Microsoft dependency is an existential crisis for Free Software. First of all, the source code and other content itself physically resides on Microsoft’s servers. These materials are then fully under their control and open to easy and extensive analysis for technical and strategic information. Surveillance activities involve the real names, locations and associations of people working with GitHub. And there are yet other real and potential benefits to Microsoft emerging from having the source code under their control:



  1. Censorship, and the implicit threat thereof.

  2. Blackmail - the implicit or explicit threat of loss of service or censorship.

  3. Manipulatively granting some projects preferential treatment, payment, or services.

  4. Behavior manipulation and opinion modification – through GitHub payments, site messaging, and marketing.

  5. Outright (direct) monetization of use.



What can be done about this situation? Here things become even more problematic. Earlier in the history of GNU, Free Software was widely perceived to be incommensurate with the activities of companies such as Microsoft. (Microsoft’s aggressively monopolistic and proprietary practices at the time being exceedingly well documented.) In fact, Free Software can be seen largely as a reaction to these behaviors. Psychologically there was a good degree of oppositional motivation: programmers could see matters as being one of “Us vs Them” when thinking about Microsoft, and the Free Software movement was able to progress. But now that Microsoft “Loves Linux”, etc., this motivation becomes weak, diluted, undirected. When “Them” (the non-Free Software forces) are a large part of “Us”, the situation changes markedly, and what needs to be done to advance our freedoms becomes extremely difficult.

So, What To Do? One, I think, would be for any Free Software organization worth the name to require appropriately licensed software to be hosted on the home server or other vetted open-source, Free Software server for development. Proprietary services would be out of the question, as they are non-Free with users having no knowledge of what is going on behind the scenes.

An immediate step is for any important project which is being developed on GitHub to be encouraged to move off of that platform. If the project in question does not have a mirror, it should be mirrored elsewhere, ideally with the permission of the project manager, but not necessarily. This is indeed what Free Software is all about. In this way, if GitHub censors any project it will still remain immediately accessible to users. This mirroring also bleeds-off just a little of Microsoft’s implicit denial-of-service threat they hold over their client projects. Each of us should pick a project we wish to mirror and maintain that mirror!
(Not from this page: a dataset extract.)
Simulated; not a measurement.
{"formula": "BaZnPF", "space_group": "P4/nmm", "property": "Seebeck coefficient against doping and temperature", "of": {"carriers": "holes"}, "method": {"name": "Boltzmann equation at a constant relaxation time, on HSE06's bands with spin–orbit coupling, as our own script fitted them to its levels and r²SCAN's", "program": "The DFT code and BoltzTraP2 26.3.1", "known_error": "In our tests on 16 doped crystals with gaps under 1 eV in r²SCAN, it missed 66 measured coefficients by 20 μV/K in the median, and nine in ten by under 70."}, "notes": ["BoltzTraP2 interpolated the bands from 174 k-points that symmetry leaves distinct, and misses further points near the edges by about 1 meV.", "Each mass is that of one parabolic band with as many holes and the same conductivity or Seebeck coefficient.", "While one sign of carrier conducts, the coefficient depends on how the relaxation time changes with energy, and not on its length. The second set of values has scattering in proportion to the density of states, which in doped crystals missed measurements by more, nearly always falling short, and sometimes had the wrong sign.", "The highest power factor is sought among the dopings of 10¹⁷ to 10²¹ per cm³ that give the coefficient the carriers' own sign, and leave the Fermi level within 0.5 eV of the gap.", "Doping only moves the Fermi level in the static crystal's bands, which is crude at 10²¹ per cm³. Phonon drag and polarons are left out, and whether the crystal can be so doped or so heated isn't calculated."], "caution": "Some of these results are doubtful; see the notes after them.", "structure": {"origin_choice": 2, "cell": {"a": 4.141, "c": 9.497}, "sites": [["Ba", "2c", 0.25, 0.25, 0.3312], ["Zn", "2a", 0.75, 0.25, 0], ["P", "2c", 0.25, 0.25, 0.8531], ["F", "2b", 0.75, 0.25, 0.5]], "relaxed_in": "r²SCAN", "starting_structure": "a measured one from the Crystallography Open Database"}, "values": {"net_doping_per_cm3": [1e+18, 1e+19, 1e+20, 1e+21], "seebeck_coefficient_microvolt_per_K": {"300 K": [577, 381, 197, 44], "600 K": [661, 463, 266, 78], "900 K": [687, 498, 300, 104]}, "seebeck_coefficient_with_scattering_by_density_of_states_microvolt_per_K": {"300 K": [519, 324, 155, 41], "600 K": [629, 432, 242, 71], "900 K": [599, 476, 281, 89]}, "seebeck_coefficient_by_axis_microvolt_per_K": {"a": {"300 K": [577, 381, 197, 44], "600 K": [661, 463, 266, 78], "900 K": [687, 498, 300, 104]}, "c": {"300 K": [552, 358, 191, 77], "600 K": [692, 496, 307, 156], "900 K": [550, 606, 416, 252]}}, "conductivity_over_relaxation_time_1e18_per_ohm_m_s": {"300 K": [0.039, 0.39, 3.9, 42], "600 K": [0.04, 0.4, 4.0, 40], "900 K": [0.04, 0.4, 4.0, 38]}, "conductivity_over_relaxation_time_by_axis_1e18_per_ohm_m_s": {"a": {"300 K": [0.059, 0.59, 5.9, 62], "600 K": [0.06, 0.6, 6.0, 60], "900 K": [0.06, 0.6, 6.0, 57]}, "c": {"300 K": [7.3e-05, 0.00071, 0.0064, 0.091], "600 K": [7.4e-05, 0.00074, 0.0075, 0.11], "900 K": [0.00012, 0.001, 0.01, 0.16]}}, "undoped_seebeck_coefficient_microvolt_per_K": {"600 K": -434, "900 K": -266}, "undoped_seebeck_coefficient_with_scattering_by_density_of_states_microvolt_per_K": {"600 K": -963, "900 K": -653}, "undoped_seebeck_coefficient_by_axis_microvolt_per_K": {"a": {"600 K": -419, "900 K": -258}, "c": {"600 K": -1044, "900 K": -692}}, "undoped_conductivity_over_relaxation_time_1e18_per_ohm_m_s": {"600 K": 7.9e-05, "900 K": 0.0066}, "undoped_conductivity_over_relaxation_time_by_axis_1e18_per_ohm_m_s": {"a": {"600 K": 0.00012, "900 K": 0.0097}, "c": {"600 K": 5.6e-06, "900 K": 0.00035}}, "undoped_carriers_of_each_sign_per_cm3": {"600 K": 560000000000000.0, "900 K": 4.9e+16}, "fermi_level_below_the_valence_band_top_eV": {"300 K": [-0.11, -0.05, 0.03, 0.2], "600 K": [-0.27, -0.15, -0.02, 0.19], "900 K": [-0.45, -0.27, -0.08, 0.18]}, "conductivity_mass_in_electron_masses": {"300 K": [0.71, 0.72, 0.72, 0.68], "600 K": [0.7, 0.7, 0.7, 0.7], "900 K": [0.71, 0.71, 0.71, 0.74]}, "seebeck_mass_in_electron_masses": {"300 K": [1.9, 1.9, 2.0, 1.5], "600 K": [1.8, 1.8, 1.8, 1.4], "900 K": [1.6, 1.6, 1.6, 1.3]}, "highest_power_factor_over_relaxation_time_1e10_W_per_m_K2_s": {"300 K": 18, "600 K": 38, "900 K": 52}, "doping_at_that_power_factor_per_cm3": {"300 K": 2e+20, "600 K": 3e+20, "900 K": 4e+20}, "seebeck_coefficient_at_that_power_factor_microvolt_per_K": {"300 K": 135, "600 K": 164, "900 K": 172}, "gap_of_these_bands_eV": 1.19}, "ground_state": {"method": "r²SCAN", "program": "dft", "energy_above_hull_meV_per_atom": 0, "magnetic_order": "none"}, "notes_on_the_results": {"notes": ["The bands are r²SCAN's, corrected by a fit to HSE06's own levels at 53 k-points. Near the edges the fit misses a point that is left out of it by about 2 meV, on average.", "The bands have a gap of 1.19 eV, against a gap of 0.70 eV in r²SCAN with spin–orbit coupling.", "Within 0.3 eV of their top, the valence bands have maxima at Γ (one valley) and at Γ (one valley, 0.06 eV lower).", "The undoped crystal's own electrons and holes change the coefficient by 10 μV/K or more up to 10¹⁸ per cm³ at 900 K, and the second set's often at heavier doping and lower temperature too. Those values hang on the gap, and on giving electrons and holes the same relaxation time.", "The undoped values hang on the gap, and the coefficient above all on the assumption that electrons and holes have the same relaxation time. At 600 and 900 K they hold only for a perfect crystal, since a real one's defects can outnumber so few carriers. At 600 K the coefficient can be tens of μV/K off, since the sums count no state over 18 kT from the Fermi level. At 300 K the gap is too wide for the sums to give them.", "The values without an axis are for grains of all orientations side by side. It can conduct under 5% as well along c as it does at best, so the coefficient there is of little use, and a few carriers of the other sign can set it.", "The remaining notes are on the crystal's structure and ground state.", "At its size, the gap in r²SCAN is typically 20 to 40% too narrow, by our tests, and can be under half the real one."]}, "run_times": {"this_property": ["r²SCAN+SOC single point with band energies, 3 runs (8 atoms, 100 k-points): from 11 s (bands at 40 k-points) to 22 s (bands at 136 k-points) on 16 vCPUs (AMD EPYC), summing to 46 s.", "r²SCAN+SOC single point with band energies (8 atoms, 100 k-points, bands at 10 k-points): 22 s on 4 vCPUs (AMD EPYC).", "Gaussian-process model of a hybrid's correction to the bands, 3 runs: 1 to 2 s each on 4 vCPUs (AMD EPYC), summing to 4 s.", "HSE06+SOC single point with band energies, 2 runs (8 atoms, 36 k-points, light settings): 51 s (bands at 19 k-points) and 83 s (bands at 24 k-points) on 16 vCPUs (AMD EPYC).", "BoltzTraP2, band interpolation and Boltzmann transport (8 atoms, 6 bands, 174 irreducible k-points): 4 s on 4 vCPUs (AMD EPYC).", "BoltzTraP2, band interpolation and search for valleys (8 atoms, 6 bands, 174 irreducible k-points): 2 s on 4 vCPUs (AMD EPYC).", "Together these used 50 vCPU-minutes."]}}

The optimal solution to the ongoing GitHubification of Free Software would be the creation of a successfully competitive software development repository specialized to the Free Software community. Such a site (or set of distributed sites) could well be a successful replacement to GitHub because it would not be subject to the limitations, compromises, and contradictions inherent to a private proprietary entity run for profit. The effort needed to achieve such a success may be seen as prohibitive – but, as we have seen above, it is necessary.